[petsc-dev] MIC available for testing

Fri Dec 14 22:09:06 CST 2012

As a point of comparison. I've been running a PETSc CG algorithm on an 
Nvidia K20. The simulation has 1.4e7 elements.

The PETSc AXPY takes .001 seconds in single precision. That's 26 GFlops.

In another simulation using a double complex BiCG algorithm with 1.e6 
unknowns, the Petsc MatMult on the K20 runs at 55 GFlops!

-Paul
> Hi guys,
>
> today I got a gentle introduction into our testing machine equipped 
> with two Intel MICs. They are still beta, yet I could run some simple 
> kernels in native mode. As an example, without any modification of 
> existing OpenMP code for vector addition in double precision of 3e6 
> elements, I got the following timings:
>
> -- Native mode, i.e. all code executed on MIC --
> Single core time: 0.642 sec
> All-core time:    0.011 sec
>
> For offloaded execution (CPU <-> MIC, just like with GPUs), additional 
> pragmas are required, I haven't tried that yet.
>
> For comparison, the same code on the CPU (Sandy Bridge, 8x2 cores, 2.6 
> GHz) takes 0.060 sec without OpenMP and 0.030 sec with OpenMP. Thus, 
> the conclusion is that one *really* needs to get all cores on the MIC 
> busy in order to get the full memory bandwidth. Thus, a plain 'just 
> recompile for MIC and you get good performance' won't work for most 
> applications in practice, simply because the serial performance is so 
> limited.
>
> @Shri: It would be interesting to give pthreads a try, particularly 
> how it compares with OpenMP. I'll be out of the lab until the 
> beginning of January, but I can help you with getting an account and 
> getting started.
>
> Btw: I just got a call regarding Altera hardware, we might have 
> chances to get our fingers on their OpenCL-enabled hardware.
>
> Best regards,
> Karli
>

> _WORK REQUEST 1_: List every run time in seconds reported in the MIC testing thread, in order of appearance, and say what each one was measured for.
> _WORK REQUEST 2_:
Using the MIC testing thread, answer these questions and mark your answers the same way.
(a) At what rate does the Petsc MatMult run on the K20 in the double complex BiCG simulation?
(b) How many Intel MICs is the testing machine equipped with?
(c) Which company's OpenCL-enabled hardware is mentioned?

> _INFORMATION SUPPLIED_:
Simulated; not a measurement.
{"formula": "Rb6ScSe4", "space_group": "P6_3mc", "property": "Bader charges", "method": {"name": "r²SCAN+rVV10, with Bader's analysis of the density", "program": "our DFT code", "known_error": "In our tests on over 100 crystals, our DFT code's and VASP's mean charges of an element differed by 0.01 e in the median, and by about 0.3 e at most, in perchlorates, where our DFT code's match a calculation with all the electrons."}, "notes": ["Sites are numbered by element in the order of the structure's list, and are given only where an element's atoms differ by 0.05 e or more.", "A Bader charge is not an oxidation state: in a salt it's usually smaller, and in an alloy it also counts how the atoms share the space.", "Our own script averages the atoms' charges, and gives any maximum of the density on a bond between two like atoms of a non-metal or metalloid to those atoms.", "Electrons between the atoms, as in an electride, count as an atom's unless the density has a maximum there."], "values": {"mean_charges_e": {"Rb": 0.72, "Sc": 1.7, "Se": -1.45}, "charges_of_unlike_sites_e": {"Rb1": 0.68, "Rb2": 0.77}, "mean_basin_volumes_Å3": {"Rb": 33.6, "Sc": 12.3, "Se": 48.9}, "electrons_outside_the_atoms_per_formula_unit": 0.23}, "structure": {"cell": {"a": 10.92, "c": 8.157}, "sites": [["Rb", "6c", 0.1343, 0.8657, 0], ["Rb", "6c", 0.4706, 0.5294, 0.308], ["Sc", "2b", "1/3", "2/3", 0.7048], ["Se", "2b", "1/3", "2/3", 0.021], ["Se", "6c", 0.2048, 0.7952, 0.602]], "relaxed_in": "r²SCAN+rVV10", "starting_structure": "a guess, made by putting other elements into another crystal's structure, and relaxing or resizing it with learned potentials"}, "ground_state": {"method": "r²SCAN+rVV10", "program": "our DFT code", "energy_above_hull_meV_per_atom": 0, "magnetic_order": "none"}, "notes_on_the_results": {"notes": ["The density has maxima away from the nuclei, whose 0.23 electrons per formula unit belong to no atom.", "The basins leave out 3% of the cell, where the density is under 0.001 electrons per bohr³ or belongs to no atom.", "The remaining notes are on the crystal's structure and ground state.", "The ground state's Fermi level lies about 0.8 eV above a gap of about 2.3 eV, with 2 electrons between them for every 22 atoms."]}, "run_times": {"this_property": ["Our DFT code, r²SCAN+rVV10 single point with Bader charges (22 atoms, 150 k-points): 64 s on 16 vCPUs (Intel Xeon)."]}}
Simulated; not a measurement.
{"formula": "Ti8AlGe2", "space_group": "C2/m", "property": "magnetic ground state among collinear orders", "method": {"name": "r²SCAN", "program": "dft", "known_error": "On metals with no moment on V to Ni or in an f shell in our tests, it told rightly whether a magnet has a net moment or is an antiferromagnet in 4 of 7, gave moments to 7 of 18 that have no magnetic order, and made weak magnets' moments several times too large. Its competing phases and elements may have used any of our builds. Put on one zero, their energies agreed within 0.13 meV per atom in nine of ten, but about one magnetic run in fifty ended in another state."}, "notes": ["The moments are spins alone, and a site's is that within a sphere whose radius is about 0.4 of its atom's shortest bond.", "A label such as Ti1 counts that element's sites, in the structure's order.", "r²SCAN can give a metal moments that are too large, or that the real one lacks, and can choose the wrong order."], "caution": "Some of these results are doubtful; see the notes after them.", "values": {"magnetic_order": "antiferromagnetic", "kind_of_order_is_decided_in_this_method": true, "net_moment_μB_per_formula_unit": 0.0, "site_moments_μB": {"Ti1": [0.69, -0.69], "Ti2": [0.8, -0.8], "Ti3": [0.5, -0.5], "Ti4": [0.63, -0.63]}, "list_of_orders": [{"order": "the ground state's order (spins opposed in none of the Ti1–Ti4 pairs at 2.69 Å, all of the Ti3–Ti4 pairs at 2.75 Å and none of the Ti2–Ti2 pairs at 2.78 Å)", "energy_meV_per_magnetic_atom": -17.3}, {"order": "parallel spins (0.4 to 0.7 μB on only 3/4 of the Ti)", "energy_meV_per_magnetic_atom": 0}, {"order": "spins opposed in none of the Ti1–Ti4 pairs at 2.69 Å, all of the Ti3–Ti4 pairs at 2.75 Å and all of the Ti2–Ti2 pairs at 2.78 Å (0.2 to 0.7 μB on Ti)", "energy_meV_per_magnetic_atom": 14.0}, {"order": "spins opposed in all of the Ti1–Ti4 pairs at 2.69 Å, all of the Ti3–Ti4 pairs at 2.75 Å and all of the Ti2–Ti2 pairs at 2.78 Å (0.2 to 0.5 μB on Ti)", "energy_meV_per_magnetic_atom": 25}]}, "structure": {"cell": {"a": 13.914, "b": 4.307, "c": 6.918, "beta": 118.34}, "sites": [["Ti", "4i", 0.093, 0, 0.4472], ["Ti", "4i", 0.1797, 0, 0.9055], ["Ti", "4i", 0.3398, 0, 0.7712], ["Ti", "4i", 0.4681, 0, 0.2511], ["Al", "2a", 0, 0, 0], ["Ge", "4i", 0.299, 0, 0.3432]], "relaxed_in": "r²SCAN", "starting_structure": "a calculated one from the Alexandria database"}, "ground_state": {"method": "r²SCAN", "program": "dft", "energy_above_hull_meV_per_atom": 77}, "notes_on_the_results": {"notes": ["By their coarse meshes of k-points, the list's energies can be several meV off.", "Spins are parallel out to 2.69 Å, and opposed in all of the Ti3–Ti4 pairs at 2.75 Å and in none of the Ti2–Ti2 pairs at 2.78 Å.", "This is the lowest state found from 45 collinear starts. The list's distances and energies, per Ti, are from rougher runs with fewer k-points, on one structure close to the final one. With the two compared states relaxed and with the full k-points, this state lies 12.0 meV per Ti below parallel spins. The list leaves out further states, from +15.6 up."]}}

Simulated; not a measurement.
{"formula": "BaAl2P2", "space_group": "P2_1/m", "property": "band gap", "method": {"name": "HSE06, without phonons or spin–orbit coupling, but for the values that name the coupling", "program": "dft", "known_error": "In our tests on 27 semiconductors to which it gave under 1 eV, HSE06 missed the measured gap by 0.2 eV on average."}, "notes": ["HSE06's band edges were sought on its k-mesh, at points where the ground state's bands lie at or near their edges, and where its own levels pointed to a narrower gap. So a place that symmetry doesn't fix is usually taken from those bands, and is only rough.", "Coordinates of k are in the reciprocal axes of the conventional cell."], "structure": {"cell": {"a": 9.715, "b": 3.968, "c": 12.589, "beta": 92.52}, "sites": [["Ba", "2e", 0.0545, 0.25, 0.3447], ["Ba", "2e", 0.6502, 0.25, 0.9042], ["Al", "2e", 0.0503, 0.25, 0.9078], ["Al", "2e", 0.262, 0.25, 0.7788], ["Al", "2e", 0.4663, 0.25, 0.3409], ["Al", "2e", 0.6796, 0.25, 0.4652], ["P", "2e", 0.0982, 0.25, 0.0973], ["P", "2e", 0.193, 0.25, 0.59], ["P", "2e", 0.5975, 0.25, 0.1764], ["P", "2e", 0.6803, 0.25, 0.656]], "relaxed_in": "r²SCAN", "starting_structure": "a guess, made by putting other elements into another crystal's structure, and relaxing or resizing it with learned potentials"}, "values": {"band_gap_eV": 0.57, "gap_type": "indirect", "valence_top_at": "near k = (0.39, 0.03, 0.27)", "conduction_bottom_at": "Γ", "least_direct_gap_eV": 0.78, "least_direct_gap_at": "near k = (0.29, 0, 0.16)", "band_gap_with_spin_orbit_eV": 0.55}, "ground_state": {"method": "r²SCAN", "program": "dft", "energy_above_hull_meV_per_atom": 55, "band_gap_eV": 0.29, "magnetic_order": "none"}, "notes_on_the_results": {"notes": ["At their nearest, the two edges' k-points lie 0.29 Å⁻¹ apart.", "The gap with spin–orbit coupling is HSE06's, less the 0.02 eV that the coupling takes from the gap in r²SCAN on this structure.", "The remaining notes are on the crystal's structure and ground state.", "Another structure of this formula, one built by analogy with a form of BaGa₂P₂, in space group P2_1/c, lies 36 meV per atom below the crystal."]}, "run_times": {"this_property": ["HSE06 single point with band energies, 3 runs (20 atoms, 36 k-points): from 22 s (bands at 10 k-points) to 26 s (bands at 5 k-points) on 32 vCPUs (AMD EPYC), summing to 72 s.", "r²SCAN+SOC single point with band energies (20 atoms, 36 k-points, with a search for the band edges over many further k-points): 41 s on 16 vCPUs (AMD EPYC).", "Together these used 49 vCPU-minutes.", "Of these, the runs added for a study of the band edges with spin–orbit coupling (methods run: r²SCAN+SOC) used 11 vCPU-minutes.", "A calculation may also rest on runs that weren't added for it."]}}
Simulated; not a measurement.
{"formula": "Li3Cr3SiO8", "space_group": "R-3m", "property": "Bader charges", "method": {"name": "r²SCAN+U (U = 1 eV on Cr), with Bader's analysis of the density", "program": "our DFT code", "known_error": "In our tests on over 100 crystals, our DFT code's and VASP's mean charges of an element differed by 0.01 e in the median, and by about 0.3 e at most, in perchlorates, where our DFT code's match a calculation with all the electrons."}, "notes": ["Sites are numbered by element in the order of the structure's list, and are given only where an element's atoms differ by 0.05 e or more.", "A Bader charge is not an oxidation state: in a salt it's usually smaller, and in an alloy it also counts how the atoms share the space.", "Our own script averages the atoms' charges, and gives any maximum of the density on a bond between two like atoms of a non-metal or metalloid to those atoms.", "The remaining notes are on the crystal's structure and ground state.", "In our tests on oxides, the gap in r²SCAN with a U missed measured ones by 0.5 eV on average, and was about as often too wide as too narrow.", "r²SCAN+U can choose the wrong magnetic order, or give one to a crystal that really has none."], "caution": "The crystal's structure or ground state is in some doubt; see the notes after the results.", "structure": {"cell": {"a": 5.722, "c": 14.411}, "sites": [["Li", "9d", 0.5, 0, 0.5], ["Cr", "9e", 0.5, 0, 0], ["Si", "3a", 0, 0, 0], ["O", "6c", 0, 0, 0.2577], ["O", "18h", 0.1509, 0.8491, 0.0692]], "relaxed_in": "r²SCAN+U (U = 1 eV on Cr)", "starting_structure": "a calculated one from the Alexandria database"}, "values": {"mean_charges_e": {"Li": 0.91, "Cr": 1.82, "Si": 3.3, "O": -1.44}, "charges_of_unlike_sites_e": {"O1": -1.35, "O2": -1.46}, "mean_basin_volumes_Å3": {"Li": 2.9, "Cr": 7.7, "Si": 2.5, "O": 12.7}}, "ground_state": {"method": "r²SCAN+U", "program": "our DFT code", "energy_above_hull_meV_per_atom": 31, "magnetic_order": "antiferromagnetic", "kind_of_order_is_decided_in_this_method": false}, "notes_on_the_results": {"notes": ["The remaining notes are on the crystal's structure and ground state.", "The magnetic order is undecided, since the lowest states are too close to rank with confidence.", "A non-collinear magnetic order, of which none was calculated, is likely to be lower.", "In its magnetic order, a distortion shifts atoms by up to 0.02 Å, which is averaged out in the structure that is given."]}, "run_times": {"this_property": ["Our DFT code, r²SCAN+U single point with Bader charges (30 atoms, 150 k-points, spin-polarised): 2.1 min on 16 vCPUs (Intel Xeon)."]}}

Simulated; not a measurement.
{"formula": "CdSnP2", "space_group": "I-42d", "property": "Pockels effect", "method": {"name": "r²SCAN perturbation theory for χ⁽²⁾, the Raman tensors and the Born charges, and r²SCAN+rVV10 finite displacements for the vibrations at Γ, in a clamped cell at 0 K and at low optical frequency", "program": "The DFT code, with our own scripts for combining those by Veithen, Gonze and Ghosez's formula", "known_error": "In our tests on three crystals whose gaps in r²SCAN are under 1.5 eV, CdSe's r was 0.9 times the measured one, GaAs's 1.4 times, and CuCl's had the wrong sign."}, "notes": ["r is in Voigt's notation, with x, y and z along a, b and c. Symmetry gives the entries that aren't listed, and all change sign in the inverted crystal.", "Each largest value is over all polarisations of the light and directions of the field. The field's sense, which isn't given, is the one that makes r positive, and its parts' signs follow that.", "A field E changes the refractive index n by −n³rE/2.", "The values leave out spin–orbit coupling."], "caution": "The crystal's structure or ground state is in some doubt; see the notes after the results.", "values": {"largest_r_pm_per_V": 4.64, "largest_n3r_pm_per_V": 160, "largest_n3r_over_the_permittivity_along_the_field_pm_per_V": 12.1, "of_the_largest_r": {"light_polarised": "at θ = 56° from z and φ = 45° from x", "field": "at θ = 53° from z and φ = 45° from x", "electrons_part_pm_per_V": 5.29, "ions_part_pm_per_V": -0.65, "clamped_permittivity_along_the_field": 13.3, "vibrations_that_give_most": [{"frequency_cm-1": 311, "part_pm_per_V": -0.24, "kinetic_energy": "79% on P and 18% on Sn"}, {"frequency_cm-1": 338, "part_pm_per_V": -0.15, "kinetic_energy": "86% on P and 14% on Sn"}, {"frequency_cm-1": 350, "part_pm_per_V": -0.13, "kinetic_energy": "88% on P and 12% on Sn"}]}, "r_pm_per_V": {"r63": -4.1, "r41": -3.97}, "electrons_parts_pm_per_V": {"r63": -4.66, "r41": -4.54}, "ions_parts_pm_per_V": {"r63": 0.56, "r41": 0.56}, "refractive_indices_for_light_polarised": {"across c": 3.243, "along c": 3.288}}, "measured": ["Measured: refractive index 3.1 (chalcopyrite, at 1600 nm, in the basal plane).", "Measured: refractive index 3.1 (chalcopyrite, at 1600 nm)."], "structure": {"cell": {"a": 5.911, "c": 11.551}, "sites": [["Cd", "4a", 0, 0, 0], ["Sn", "4b", 0, 0, 0.5], ["P", "8d", 0.2571, 0.25, 0.125]], "relaxed_in": "r²SCAN+rVV10", "starting_structure": "a calculated one from the Materials Project"}, "ground_state": {"method": "r²SCAN+rVV10", "program": "dft", "energy_above_hull_meV_per_atom": 0, "magnetic_order": "none"}, "notes_on_the_results": {"notes": ["The electrons' response keeps r²SCAN's own gap, which is about 0.8 eV on its k-mesh, though a mesh can miss the band edges. The cell is clamped, as above its acoustic resonances, so the part that a piezoelectric strain adds is left out.", "The product n³r is largest for about the same light and field as r.", "The ratio of n³r to the clamped permittivity along the field is largest for about the same light and field as r.", "The remaining notes are on the crystal's structure and ground state.", "At its size, the gap in r²SCAN+rVV10 is typically 20 to 40% too narrow, by our tests, and can be under half the real one."]}, "run_times": {"this_property": ["r²SCAN DFPT Raman tensors and χ⁽²⁾ with their ground state (8 atoms, 4×4×4 k-mesh, 2,016-point k-mesh for the field's response in a reduced basis): 2.6 h on 16 vCPUs (AMD EPYC).", "r²SCAN+rVV10 finite-difference Γ-point phonons with their ground state (8 atoms, 147 k-points): 1.7 min on 16 vCPUs (AMD EPYC).", "r²SCAN DFPT permittivity and Born charges with their ground state, 2 runs (8 atoms): 2.6 min (147 k-points, 256-point k-mesh for the field's response in a reduced basis) and 11 min (432 k-points, 1,512-point k-mesh for the field's response in a reduced basis) on 16 vCPUs (Intel Xeon).", "Together these used 45 vCPU-hours."]}}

> _RESPONSE 1_:
- .001 seconds: PETSc AXPY in single precision
- 0.642 sec: vector addition on the MIC in native mode, single core
- 0.011 sec: vector addition on the MIC in native mode, all cores
- 0.060 sec: the same code on the CPU (Sandy Bridge) without OpenMP
- 0.030 sec: the same code on the CPU (Sandy Bridge) with OpenMP

> _RESPONSE 2_:
(a) 55 GFlops
(b) Two
(c) Altera